Inside and outside of Oakland

Michigan right-to-work debate settled? Not by a long shot

  It might be a new year and new legislative session, but Michigan's debate over right-to-work laws continues.

  Michigan became a right-to-work state in December before the close of the two-year legislative session when the Republican-controlled Legislature sent Republican Gov.
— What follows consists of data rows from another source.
First-principles data

## PbSnSSe (P2<sub>1</sub>/m), P<sub>Se</sub> center, 1/8 substitution
HSE results
computed energy gap between occupied and unoccupied states: 0.000 eV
Compound, Symmetry, Method, in-plane electron effective mass [mₑ], m*_DOS (electrons) [mₑ], Effective density of states for electrons at room temperature [per cm³], E(next same-spin CB) − E(lowest CB) [eV], Effective mass of holes [mₑ], mh* (∥ layers) [mₑ]
chromium thiophosphate, C2/m, r²SCAN+rVV10, 0.82, 1.5, 4.4e+19, 0.14, 1.7, 1.1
- ZrVSnSe6 (Cm): HSE06+D3(BJ) density of states within about 0.2 eV of the Fermi energy 0.318 states/eV per atom, spin polarization near the Fermi level 50.13 %, largest single-site spin moment (m_max) 1.737 μ_B
- Pd4CuSn (C2/m), (010) surface, 8.6 Å film: AM05 density of states within about 0.2 eV of the Fermi energy 0.430 states/eV per atom
- LaZnSi(11-20) (P-6m2), 23.0 Å film: r2SCAN+SOC density of states within about 0.2 eV of the Fermi energy 0.721 states/eV per atom
- Pd2NiGe4(10-11) (R-3m), 9.9 Å film: GGA-PBEsol density of states within about 0.2 eV of the Fermi energy 0.454 states/eV per atom
- SrCuGaSi2 (I-4m2): r²SCAN density of states within about 0.2 eV of the Fermi energy 0.180 states/eV per atom
- CePd2Si2 (I4/mmm): HISS density of states within about 0.2 eV of the Fermi energy 0.362 states/eV per atom, spin polarization near the Fermi level -1.89 %, largest single-site spin moment (m_max) 0.982 μ_B; vs experiment: ordered moment = 0.66 μB (for Ce)
- SnSi4C (Imm2): r²SCAN density of states within about 0.2 eV of the Fermi energy 0.113 states/eV per atom
- SrIr2SnSb (P4/nmm): vdW-DF-cx density of states within about 0.2 eV of the Fermi energy 0.591 states/eV per atom
- Y2ZrIr3 (P63/mmc), (10-10) surface, 9.8 Å film: HSEsol density of states within about 0.2 eV of the Fermi energy 0.536 states/eV per atom
- HfAgZn, film, in (100) orientation,, about 8 Å thick (on the ordered crystal's own axes), with Cu for the outermost Ag: vdW-DF density of states within about 0.2 eV of the Fermi energy 0.896 states/eV per atom
- TiTaB3(001) (Cmcm), 6.1 Å film: HSE density of states within about 0.2 eV of the Fermi energy 0.300 states/eV per atom
- marcasite-type cobalt diselenide(010), 8.6 Å film: LDA density of states within about 0.2 eV of the Fermi energy 0.730 states/eV per atom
First-principles data

Crystal	Space group	Theory	Formation energy per atom [eV per atom]
Bi4 Se1 Te1	P-3m1	PET-OMat-S (machine-learned potential)	-0.14
Sb4S3Te3	C2/m	DFT (PBEsol)	-0.17
Pt3Pd2	C2/m	PET-OMAD-S (machine-learned potential)	-0.04
ZrNBr	Pmmn	PBE+D3(BJ)	-1.78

1. PrCrTeO6 in P-31c: r2SCAN+rVV10 modulus of rigidity (G) 67 GPa, E-modulus 177 GPa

Calculated properties

rev-vdW-DF2 gives Bi1 Ga4 N1 P2 (No. 25) a volume of 20.6 Å³ per atom.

Rick Snyder legislation to make the change and he signed it amid heated protests outside the state Capitol Building.
  Democrats in the newly seated Legislature, and still the minority party in Lansing, are now upset that Michigan's Pure Michigan ad campaign is touting the state's status as a right-to-work state in an ad in the Wall Street Journal.
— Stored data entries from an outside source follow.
## Na2Au [I4/mcm], r2SCAN structure
r2SCAN + Boltzmann transport with a constant relaxation time results
remark: this method missed its lab check on Hall coefficients for a constant mean free path; a component's sign depends on the scattering that is assumed; so anisotropic that a polycrystal's value can lie far from the mean
ordinary Hall coefficient for B ∥ a and ω_cτ ≪ 1 at 295 K (R_H < 0 for electrons): -1.35 ×10⁻¹⁰ m³/C
low-field ordinary Hall coeff. (295 K, B ∥ c, n-type negative): 1.78 ×10⁻¹⁰ m³/C
orientationally averaged weak-field ordinary Hall coefficient at 295 K: -0.310 ×10⁻¹⁰ m³/C

## surface reaction CpAl(CH$_{3}$CH(CH$_{2}$)CH$_{3}$)2(ads) → Al(CH$_{3}$CH(CH$_{2}$)CH$_{3}$)2(ads) + Cp(ads) on Al/Rh-terminated RhAl(110)
r2SCAN+rVV10//rev-vdW-DF2 results
remark: the same calculation in rev-vdW-DF2 missed its lab check; no saddle was found on the path
peak energy of the proposed reaction pathway with respect to the adsorbed reactant: 0.00 eV
apparent barrier along the proposed path, referenced to the gas-phase reactant: -2.95 eV

## TaN (tantalum nitride) [P-6m2], free-standing 1.23 nm diameter [10-10] nanowire, 56 atoms per unit cell, composition Ta28N28, T = 300 K, transport along the wire axis
RPBE on rescaled r2SCAN geometries results
remark: not checked against measurements; very sensitive to the Fermi level; the k-mesh may miscount a channel
ballistic conductance for a Fermi level shift of -0.2 eV: 2.94 G₀
ballistic conductance for a Fermi level shift of -0.1 eV: 2.46 G₀
ballistic conductance for a Fermi level shift of +0.1 eV: 2.63 G₀
ballistic conductance for a Fermi level shift of +0.2 eV: 2.99 G₀

## InGaZnO4 (IGZO) [P2/m], Ag_Ga, Ga and Zn ordered in rows, charge -1, spin 1/2, about Cs symmetry, nucleus: Ag with 5 O at 2.09 to 2.23 Å, part of the defect and with the most spin
HSE06 results
integrated spin magnetization in the atom's Voronoi volume: 0.500 electrons
l = 0 projected spin population in the atom's PAW sphere: -0.003 electrons
net p-electron spin within the atom's projector augmented-wave sphere: -0.005 electrons
d-orbital spin population in the atom's PAW sphere: 0.515 electrons

## COH adsorbed on HfN(100) exposing both Hf and N atoms
optB88-vdW//rev-vdW-DF2 results
remark: the same calculation in rev-vdW-DF2 missed its lab check; the program warned about an electronic state
formation energy relative to CH4(g), H2O(g) and H2(g): 2.57 eV

## the gas-phase dissociative ionization e⁻ + SiHEt3 → SiHEt2 + C2H5⁺ + 2 e⁻
ωB97M-V//ωB97X-D3(BJ) results
remark: not checked against measurements
minimum energy thermochemically required for the reaction at 0 K: 11.77 eV

## clean Ge(001)-(2×1), reaction Si (second layer) + Ge (top layer) → Si (top layer) + Ge (second layer) (direct exchange between the top two layers; the two bonded atoms swap places directly, with no adatom or vacancy to help), surface cell area 2.56 nm²
HSE06-D3(BJ)//r2SCAN+rVV10 results
remark: not checked against measurements
forward activation energy: 1.86 eV
activation energy of the reverse reaction: 1.56 eV

## Hf interstitial near the m-HfO2(001)/a-SiO2 interface, depth of 1.1 Å in amorphous SiO2 from interface 2, 5 O neighbor(s) in charge state +4, 6 O neighbor(s) in charge state -2
HISS results
remark: one site in one model; a metastable level in HSE06; includes a wider rearrangement of the stack; the defect moves or rebonds away from this site; not converged with the cell's size; the same calculation in HSE06 missed its lab check
trap energy above the monoclinic HfO2 valence band, +4/+3 transition: 4.48 eV

## the gas-phase protolysis NbBr5 + HCOOH → Nb(HCOO)Br4 + HBr
CCSD(T)//ωB97X-D3(BJ) results
remark: the same calculation in ωB97M-V missed its lab check on transition metals' reaction enthalpies
heat of reaction ΔH at 298 K: -16.0 kJ mol⁻¹

## GaAs (gallium arsenide), Cl_As, charge +1, spin 1/2, about C3v symmetry, nucleus: Ga with 3 As at 2.45 to 2.46 Å, with the most spin
HSE06 results
remark: this charge is never the stable one
integrated spin magnetization in the atom's Voronoi volume: 0.422 electrons
l = 0 projected spin population in the atom's PAW sphere: 0.141 electrons
net p-electron spin within the atom's projector augmented-wave sphere: 0.195 electrons
d-orbital spin population in the atom's PAW sphere: -0.002 electrons

## amorphous SiOCN with 11% H (modelled as Si40O40N18C10H14), reaction Si-N + NH3 → Si-NH2 + H-N of one molecule with one Si-N bond, at one 1.77 Å bond picked as typical, with the attacked Si bonded to 1 O and 3 N, and the leaving N to 3 Si at angles of 119° and 122° to the bond
transition-state theory on r2SCAN+rVV10 results
remark: not checked against measurements; the glass is a bond-switching model; the highest of 2 saddles; no tunnelling or back reaction
log10(A/s⁻¹) at 900 °C (ZPE term included in A): 11.7

## the first transition state in the aqueous cleavage of the Si-N bond of Si(OSiH3)3-NHSiH3 (a cluster model of silicon oxynitride) by OH⁻, 3 further explicit waters, etchant at 1 mol/L, associative path; at this point: Si-O forms
B3LYP-D4/C-PCM results
r(Si–N_leaving): 1.703 Å
imaginary frequency magnitude: 108 cm^-1
length of the forming Si–O bond: 2.536 Å
attack angle relative to the bond to the leaving group: 77 deg

## Ir(111) slab with a p(2×2) array of O adatoms in threefold fcc positions (¼ monolayer), surface Ir atom (bonded to 9 Ir, and to F of the adsorbate; 1.2 Å below the adsorbate-free surface's top heavy atom; one of 3 alike) beside reacted ClF3 (split into Cl (on Ir) and 3 × F (on Ir)), surface concentration Γ = 0.98 nm⁻²
r2SCAN on r2SCAN+rVV10 geometries results
remark: other products may be lower
net Bader charge of the iridium atom in the ground state: 0.32 e
Bader charge on Ir in the core-hole state, including the charge of the hole: 0.13 e

## AlSb (aluminum antimonide), C_Sb, defect charge -1, concentration 1e20 cm⁻³, carrier-phonon scattering not included
PBEsol (partly with r2SCAN force constants) + T-matrix and Boltzmann transport results
remark: the same calculation in r2SCAN missed its lab check on dopants that give free carriers; the defect's scattering is probably a little low
κ_L at 200 K: 29.0 W/m·K
κ_L at 400 K: 16.3 W/m·K
κ_L at 600 K: 11.4 W/m·K

## gas-phase reaction Ta(CH3)3Cl2 → Ta(CH2)(CH3)Cl2 + CH4
PBE0-D3(BJ) results
remark: the same calculation in ωB97M-V missed its lab check on main-group barriers
single-step activation enthalpy at 298 K: 153.9 kJ mol⁻¹
activation entropy of an individual reaction step at 298 K and 1 bar: 2 J/(mol K)

## AuMg2 [Pnma], r2SCAN-relaxed structure, b < a < c
LAK results
average Fermi velocity: 11.2 ×10⁵ m/s

## α-quartz silica [P3_221], H_i–P_Si complex, charge 0, C1 symmetry, local vibrational mode: the 3rd highest of 6, a bend or wag of H across its bond to P
RPBE at r2SCAN's lattice results
remark: may lie within the host's longitudinal optical band
harmonic vibrational frequency: 1201 cm^-1

## GaMe3 adsorbed on a free monolayer of WSe2, coverage 0.66 per nm², intact
r2SCAN+rVV10 results
minimum nonbonded Ga(ads)···Se(surf) distance: 3.12 Å

## Si(100)-(2×1), with one H on each dimer atom, surface Si atom (bonded to H and 2 Si, and to Si of the adsorbate; 0.6 Å above the adsorbate-free surface's top heavy atom) beside reacted SiCl2 (inserted into a surface Si-Si bond), coverage 0.85 per nm²
r2SCAN ΔSCF on r2SCAN+rVV10 geometries results
remark: its lab check passed, but had no case like this; other products may be lower
Si 2p3/2 XPS peak position on a binding-energy scale zeroed at the adsorbate-free surface's vacuum level and calibrated with one measured line: 104.02 eV
ΔBE(Si 2p3/2) vs. the substrate peak: 0.17 eV
initial-state term of ΔE_B(Si 2p3/2) relative to the substrate line: -0.15 eV
final-state term of ΔE_B(Si 2p3/2) relative to the substrate peak: 0.32 eV

## CH3C(CH3)NC* → CH3C(CH2)NC* + H* on Ni/Si-terminated NiSi(111)
harmonic transition-state theory on optB88-vdW//rev-vdW-DF2 results
remark: the same calculation in rev-vdW-DF2 missed its lab check on barriers
log10 of the forward rate constant in s⁻¹ at 200 °C: -1.7
log10 of the forward rate constant in s⁻¹ at 300 °C: 0.8
log10 of the forward rate constant in s⁻¹ at 400 °C: 2.5

## theta-alumina [C2/m], N_O, charge 0, spin 1/2, on the O site with 3 Al at a mean 1.79 Å, about Cs symmetry, nucleus: Al with 3 O at 1.75 to 1.79 Å and 1 N at 1.82 Å, 1.82 Å from the atom with the most spin, mean of 2 alike
DD-PBE0 on HSE06 geometries results
remark: the isotropic part lacks core polarization
²⁷Al Fermi contact coupling A_iso: -35.8 MHz
axial part b of the aluminum-27 hyperfine interaction (A∥ = A_iso + 2b): -0.83 MHz

## thermal ALD of TaSi2 on Si-terminated TaSi2(10-12) from Ta(CH3O)5, then SiH3CH3, doses: 10 Pa for 2 s then 100 Pa for 10 s, with 5 s purges
a mean-field microkinetic model on rev-vdW-DF2 (worse than guessing on published processes) results
remark: this model missed its lab check; growth from the precursor alone may be false; the model has no sink for the precursor's carbon, so any that stays limits growth; saturation is unsure, as dense layers rebuild the surface; no growth of TaSi2, with solid SiC favoured; that may be false, as this functional puts deposition too far uphill
net Si growth per cycle at 300 °C: 0.00 atoms/nm²
net Ta growth per cycle at 300 °C: 0.00 atoms/nm²

## the gas-phase dissociative ionization e⁻ + MnH(CO)2 → Mn(CO)2⁺ + H + 2 e⁻
PBE0-D3(BJ)//ωB97X-D3(BJ) results
remark: not checked against measurements; a ground state's spin is unsure
minimum energy thermochemically required for the reaction at 0 K: 8.92 eV

## H interstitial in 2:3:1 (In:Ga:Zn) amorphous In-Ga-Zn oxide, mean value over the sites
HSE06 (relaxed in HSE06) + transition-state theory with r2SCAN prefactors results
remark: a learned potential made the glass; not checked against measurements
log10 proton-transfer rate constant (s⁻¹) at 100 °C, O–H···O → O···H–O, lowest-barrier hop, q = +1: 5.4
log10 proton-transfer rate constant (s⁻¹) at 250 °C, O–H···O → O···H–O, lowest-barrier hop, q = +1: 7.6
log10 proton-transfer rate constant (s⁻¹) at 400 °C, O–H···O → O···H–O, lowest-barrier hop, q = +1: 8.7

  "Apparently, it is not enough for Republicans, against the wishes of thousands of Michigan workers, to endanger collective bargaining and lower wages across the state by passing right-to-work," says state Rep. Tim Greimel, an Auburn Hills Democrat who is the minority party leader in the state House.
  "Now, they feel they must gloat about it by purchasing a full-page ad in a national newspaper," Greimel said. "So much for the governor's talk about reaching across the aisle to achieve common goals."
  For Democrats, right-to-work isn't a settled issue. They've indicated they may pursue a variety of options to undo the new law, including a ballot proposal, legal action and, of course, targeting Republican lawmakers and the governor in the 2014 election.
  If anything, the continued acrimony over right-to-work indicates that the new legislative session will remain as politically polarized as the last. But with Republicans controlling the governor's office, and the House and Senate, there's not much Democrats can do except scream their displeasure.